February's installment of Turista Libre took the group to Estadio Caliente, home of Tijuana's pro soccer team, Club Tijuana Xoloitzcuintles de Caliente. It was a day of Tecate girls, Tostilocos, Big Gulp beers rimmed with chamoy and chile, hooligans tijuaneros, gringos on Televisa, Mexican hairless dogs on parade, a tie game with Veracruz's Albinegros de Orizaba, tacos at Taqueria Los Albaniles and a caguama cooldown at Bar Turistico.
Fun facts: Xoloitzcuintles is pronounced something along the lines of "choh-loh-eats-queen-tlays.

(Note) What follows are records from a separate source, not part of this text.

Simulation summary

formula, space group, case, functional, volume per atom [Å3/atom], experiment
Sr3HfNb2O9, Cmmm, at 2 GPa, PET-MAD-S 1.6 (machine-learned potential), 13, -
MnP-type PtGe, Pnma, +2.25% biaxial strain in the (001) plane, PET-OMat-S (machine-learned potential), 17, unstrained PtGe (Pnma): volume = 16.14 Å³/atom (diffraction)
MnSe, R-3m, +2% biaxial strain in the (0001) plane, GGA-PBE, 20, unstrained MnSe (P63mc): volume = 24.70 Å³/atom (diffraction)
Al3IrNiPt, P4mm, -, MACE-MPA-0 (machine-learned potential), 13, -
trigonal antimony(III) iodide, -, biaxially strained by +2% in the (0001) plane, PBE+D3, 41, unstrained SbI3 (R-3): volume = 42.20 Å³/atom (diffraction)
In2GaAlSb4, Cm, -, MACE-MPA-0 (machine-learned potential), 33, -
FeNi3, R-3m, under uniaxial strain of -1% in the [11-20] direction, MACE-MPA-0 (machine-learned potential), 11, unstrained FeNi3 (Pm-3m): volume = 11.14 Å³/atom (diffraction)
Al4O5, Cmcm, -, GGA-PBEsol, 10, -
hcp elemental tantalum, -, -, PET-OMAD-S (machine-learned potential), 18, "Ta (P-421m): volume = 18.44 Å³/atom (295 K, diffraction)"
AlAs2Ga, P3m1, -, PET-OMat-S (machine-learned potential), 24, -
N2O3Ti3, Cmc21, biaxially strained by +0.8% in the (001) plane, PET-OMat-S (machine-learned potential), 12, -
PPt2SnY, P4/nmm, -, SevenNet-0 (machine-learned potential), 20, -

ordered Mo0.5W0.5Si2 (Cmmm, no. 65) by DFT (PBEsol) → bulk modulus 226 GPa
alpha-rhombohedral B by DFT (PBEsol) → a 4.878 Å, c-axis length 12.51 Å, calculated density 2.507 g/cm^3, average nearest-neighbor distance 1.721 Å, shortest bond length from B to its first coordination sphere 1.667 Å, longest B bond length in the first coordination shell 1.990 Å; vs experiment: a = 4.908, c = 12.567 Å (α-rhombohedral, hexagonal cell); B (α-rhombohedral, R-3m): density 2.46 g/cm³ (293 K)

DFT results

barium zinc oxide BaZnO2 (P3121), -1% [1-100] uniaxial strain by PET-MAD-S 1.6 (machine-learned potential) -> average volume per atom 17 Å^3/atom [lab value: unstrained BaZnO2 (P3121): volume = 16.84 Å³/atom (diffraction)]
Nb5As2P3 (P-6m2) by r2SCAN -> average volume per atom 17 Å^3/atom
Ta3Cu2 intermetallic (I4/mmm) by HSE06 -> average volume per atom 16 Å^3/atom
palladium iridium silicide PdIr2Si2 (P-3m1) by r²SCAN+rVV10 -> average volume per atom 14 Å^3/atom
indium gallium aluminum nitride In2GaAl2N5 (R3m) by HISS -> average volume per atom 12 Å^3/atom
Ag4SnSb (P4/mmm), +0.5% biaxial strain in the (110) plane by PBEsol -> average volume per atom 20 Å^3/atom
Co2LaGeSi (I4mm) by PBEsol -> average volume per atom 16 Å^3/atom
BiKFr2H2F4 (I4/mmm) by MS-PBEl -> average volume per atom 24 Å^3/atom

According to r2SCAN, a P interstitial in niobium carbide (Nb3C) in Pmmn has a ΔM_tot of the cell on adding one P atom of 0.00 μ_B.
At the r2SCAN level, a P interstitial in nickel boride (Ni5B2) in C2/c shows a ΔM_tot of the cell on adding one P atom of 0.00 μ_B.
At the r2SCAN level, a P interstitial in nickel boride (Ni3B) in Pnma shows a ΔM_tot of the cell on adding one P atom of 0.00 μ_B.
According to r2SCAN, a P interstitial in scandium hafnium nitride (Sc4HfN5) in Immm has a ΔM_tot of the cell on adding one P atom of 0.00 μ_B.
At the r2SCAN level, a P interstitial in hafnium gallium carbide (Hf2GaC) in P63/mmc shows a ΔM_tot of the cell on adding one P atom of 0.00 μ_B.
According to r2SCAN, a P interstitial in nickel boride (Ni7B3) in P63mc has a ΔM_tot of the cell on adding one P atom of 0.00 μ_B.
At the r2SCAN level, a P interstitial in Ti4GeN2 in Cmcm shows a ΔM_tot of the cell on adding one P atom of 0.00 μ_B.
At the r2SCAN level, interstitial P in Hf3BN2 in Immm shows a ΔM_tot of the cell on adding one P atom of 0.00 μ_B.
At the r2SCAN level, a P interstitial in zirconium tantalum carbide (Zr3Ta2C5) in R-3m shows a ΔM_tot of the cell on adding one P atom of 0.00 μ_B.
According to r2SCAN, a P interstitial in ordered Hf0.5Ti0.5N in R-3m has a ΔM_tot of the cell on adding one P atom of 0.00 μ_B.
According to r2SCAN, a P interstitial in Zr4SiC3 in P63/mmc has a ΔM_tot of the cell on adding one P atom of 0.00 μ_B.
At the r2SCAN level, a P interstitial in ordered Hf0.5Zr0.5N in R-3m shows a ΔM_tot of the cell on adding one P atom of 0.00 μ_B.
At the r2SCAN level, interstitial P in Ti5VC6 in C2/m shows a ΔM_tot of the cell on adding one P atom of 0.00 μ_B.
According to r2SCAN, interstitial P in BaNi12B6 in R-3m has a ΔM_tot of the cell on adding one P atom of 0.00 μ_B.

Kickoff happened in Estadio Caliente next to the casino at 1 p.m.
On the menu of Latin American stadium food: Styrofoam plates of carne seca, celery stalks bobbing in cups of Clamato, churritos doused in hot sauce, double cervezas, full-sized bags of Tostitos and their ever-strange bastard cousin, the regionally famous Tostilocos.
By halftime we had talked our way into becoming honorary hooligans, better known in Tijuana as La Masakre, who let us into their chainlink-fenced VIP section behind the goalpost on two conditions. That everyone be wearing red and black, official Xolos colors (which we all were save for one lavender-jacketed guy who wound up borrowing someone's hoodie). And no sitting allowed. Instead, that we scream, jump, chant songs that went something like this:
"Yoooooo soy de Tijuas! Ole ole ole! Ole ole ola! Ole ole ole! Cada dia te quiero mas!"
The air was full of cheap weed, incessant drums, flying beer, norteño slurs and a binational comradery that the average foreigner rarely experiences when visiting Tijuana. One that only comes when he fearlessly dives into an authentic opportunity to experience the city, and in turn be welcomed by it, as if he had lived here his entire life. As a local, alongside locals.
And speaking of halftime, the show is a total sexed-up Disneyland take on an advert insert. Caliente girls in short shorts led actual Xoloitzcuintles around the stadium, followed by the satellite TV girls in bodysuits, followed by the telephone company girls. Then came the pawn shop girl, mascot in hand, followed by the cable company mascots, the Dominos man, the Nissan cat, the meat store pig and the kids' museum space robot who bore a striking resemblance to Bender. (Notice the cop with his lunch bag tied to his belt.)
We'd already met the Tecate girls and the cell phone company girls out by the front gates.
Ninety minutes fly by when you're having fun, and so before we knew it the game had come to a goalless end. On the way out, after passing the danceparty happening in front of a live norteña band, a Televisa camera crew bombarded us (or did we bombard them?), and the turistas recounted in their best Spanish their take on the game for the 6 o'clock local news. A rare interview, for sure. (If you care for the actual play-by-play, which by now you've probably gathered isn't going to happen here, throw this into Google translator.)
Then it was on to Taqueria Los Albaniles downtown on Second Street between Cristobal Colon and Mutualismo for carne asada tacos, birria and chiles rellenos. Like all good taquerias, the place doubles as a car wash. The jukebox was sadly out sick but the claw game was looking like the mother of all piñatas and across the empty parking lot cholo employees passed the slow afternoon by mastering their bench press.
The Sunday Funday wound to a close at Bar Turistico, a favorite dive among TJ college kids that's under the arch in Plaza Santa Cecilia. Victoria caguamas go for 35 pesos and a Virgen de Guadalupe shrine, complete with candle, keeps constant guard of the spare propane tanks in the back. We shoved 50 pesos into the jukebox and let Paulina Rubio roar. Old-school Paulina Rubio, of course.